Google and Levi’s teamed up this week to showcase a smart jean jacket that will sell for $350 and will hit store shelves later this year.
According to a report in The Washington Post, the jean jacket, dubbed the Commuter Jacket, was unveiled at the SXSW show in Austin over the weekend and is geared at people who ride bicycles to work. The jacket has technology that is woven into its fibers, enabling people to accept phone calls, access directions and find out what time it is all by tapping and swiping at their sleeves.
The information the user requested comes through their headphones, enabling them to get the best of both worlds: internet information all the while keeping their eyes planted on the road. The report noted the jacket is slated to start selling in the fall at stores around the country.

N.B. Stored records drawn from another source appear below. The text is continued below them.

rVV10 gives a sheet of ZrSnS3Se [Pmn21] (2 layers) (remark: doubtful) an E_vac − E_CBM of 6.3 eV.

HSE06 hybrid DFT predicts that the (100) surface of Ga5As4Sb [I-4] (13.6 Å film) has an E_vac − E_CBM of 3.4 eV.

r2SCAN meta-GGA predicts that a neutral vacancy on the Te sublattice (V_Te) (site 2 of 4) in a sheet of rhenium ditelluride (36-atom cell) (remark: doubtful) has an E_vac − E_CBM of 4.1 eV.

HSEsol gives a CaGaI3(110) slab [C2/m] (19.4 Å film) an E_vac − E_CBM of 2.6 eV.

vdW-DF-C09 predicts that a sheet of SnGeSe2 [P21/m] (1 layer) has an E_vac − E_CBM of 3.5 eV.

DFT-LDA gives a RbLi2F3(100) slab [Immm] (9.6 Å film) an E_vac − E_CBM of 1.3 eV.

r2SCAN meta-GGA predicts that a NaLi4NBr2(11-20) slab [R-3m] (7.6 Å film) has an E_vac − E_CBM of 1.8 eV.

OFR2 gives the (100) surface of InTaO4 [Cmmm] (16.9 Å film) an E_vac − E_CBM of 5.9 eV.

r2SCAN+SOC gives the (010) surface of KSnH [P21/m] (11.4 Å film) an E_vac − E_CBM of 2.6 eV.

HISS predicts that a free-standing 2D crystal of CaMnCl6 [C2] (1 layer) has an E_vac − E_CBM of 6.3 eV.

DFT (PBEsol) gives an In2HfSiO7(010) slab [Cm] (8.8 Å film) an E_vac − E_CBM of 4.3 eV.

DFT (PBEsol) gives a LiMgCl2Br(001) slab [P21/m] (9.0 Å film) an E_vac − E_CBM of 3.1 eV.

DFT (PBEsol) predicts that a Rb2LiAs(010) slab [Cmcm] (20.5 Å film) has an E_vac − E_CBM of 1.9 eV.

r2SCAN+rVV10 gives the (100) surface of LiAgMoO4 [I-4] (12.6 Å film) an E_vac − E_CBM of 4.0 eV.

r2SCAN+SOC predicts that a Ge6SiC(11-20) slab [R3m] (9.5 Å film) has an E_vac − E_CBM of 4.7 eV.

r2SCAN meta-GGA gives a KCO2H(010) slab [Cmcm] (10.2 Å film) an E_vac − E_CBM of 2.2 eV.

HSEsol+SOC gives a Ga3AlN4(11-20) slab [R3m] (6.3 Å film) an E_vac − E_CBM of 3.5 eV.

HISS predicts that a free-standing 2D crystal of Pt3Se4Te2 (remark: doubtful) has an E_vac − E_CBM of 3.6 eV.

rev-vdW-DF2 predicts that a free-standing 2D crystal of BaBi2O4 [C2/m] (2 layers) has an E_vac − E_CBM of 1.9 eV.

DFT-LDA gives an AcHO2(100) slab [P21/m] (17.3 Å film) an E_vac − E_CBM of 1.9 eV.

DFT-LDA predicts that a sheet of Pt2S3Se has an E_vac − E_CBM of 4.7 eV.

DFT-LDA gives a K2CdSnS4(100) slab [C2] (10.6 Å film) an E_vac − E_CBM of 4.0 eV.

HSE06 hybrid DFT predicts that an InGa3AsSb3(11-20) slab [R3m] (6.5 Å film) has an E_vac − E_CBM of 4.4 eV.

HISS+SOC predicts that a neutral vacancy on the Te sublattice (V_Te) (site 5 of 6) in a sheet of Bi5SbSe3Te6 (30-atom cell) (remark: doubtful) has an E_vac − E_CBM of 5.1 eV.

DFT (PBEsol) gives neutral S on the W site (S_W) (6-fold site) in a sheet of WSTe (36-atom cell) an E_vac − E_CBM of 4.2 eV.

HISS gives a LaCu2F6(110) slab [C2/m] (7.4 Å film) (remark: doubtful: this k-mesh is coarse for a metal) an E_vac − E_CBM of 4.9 eV.

r2SCAN meta-GGA predicts that a Ca2AlGeAs(010) slab [P21/m] (16.9 Å film) has an E_vac − E_CBM of 3.1 eV.

HISS+SOC gives a RbBS2(11-20) slab [R-3c] (7.9 Å film) an E_vac − E_CBM of 0.7 eV.

HISS+SOC predicts that a Cs5CuBi2(11-20) slab [R-3m] (12.9 Å film) has an E_vac − E_CBM of 1.7 eV.

HSE06 hybrid DFT predicts that a BaAg2SnS2Se2(100) slab [C2] (8.2 Å film) has an E_vac − E_CBM of 3.6 eV.

r2SCAN meta-GGA gives substitutional Se (Se_At) in a sheet of astatine (1 in 32) an E_vac − E_CBM of 5.8 eV.

HLE16 predicts that a LiAgC2(11-20) slab [P-6m2] (5.6 Å film) has an E_vac − E_CBM of 3.7 eV.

SevenNet-l3i5 (machine-learned potential) gives laitakarite (Bi4Se3) in R-3m (remark: doubtful: it includes the strain energy of another functional's geometry) a formation energy from the elements of -0.27 eV atom⁻¹. r2SCAN+rVV10 predicts that GeHg2SnO5 in No. 156 (1.5 GPa) has a DOS within ~0.2 eV of EF of 0.157 states/eV per atom. DFT (PBEsol) gives InSc2YN4 in No. 47 (+3% (100) biaxial strain, out-of-plane dimension fixed) a mean NN distance of 2.325 Å, a minimum first-shell distance around N of 2.309 Å and a longest N bond length in the first coordination shell of 2.406 Å. DFT (PBEsol) gives Hf2Ti2N3 in R3m (on the lattice of Hf2Zr2N3) a mean NN distance of 2.216 Å and an average Ti-site bond length (6 nearest neighbors) of 2.241 Å.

Making the jacket even more attractive is the fact that, thanks to technology, it can be washed by removing a smart cufflink. The cufflink has a battery life of two days. The report noted that while not everyone may want an internet-enabled jacket, it does signify where the market is heading.
“I think that the commuter jacket from Levi’s is really perfect because it’s focused on a single consumer audience. It has the cyclist in mind and is targeting what their needs are,” said Sidney Morgan-Petro, retail editor at trend forecasting firm WGSN, in the report.
The editor said the jacket stands out from other wearable clothing because it’s aiming to solve a problem that happens every day when bicycling to work, rather than making technology center stage for the clothing. The report noted a forecast from Juniper Research found that wearables are slated to be a $19 billion industry by 2018.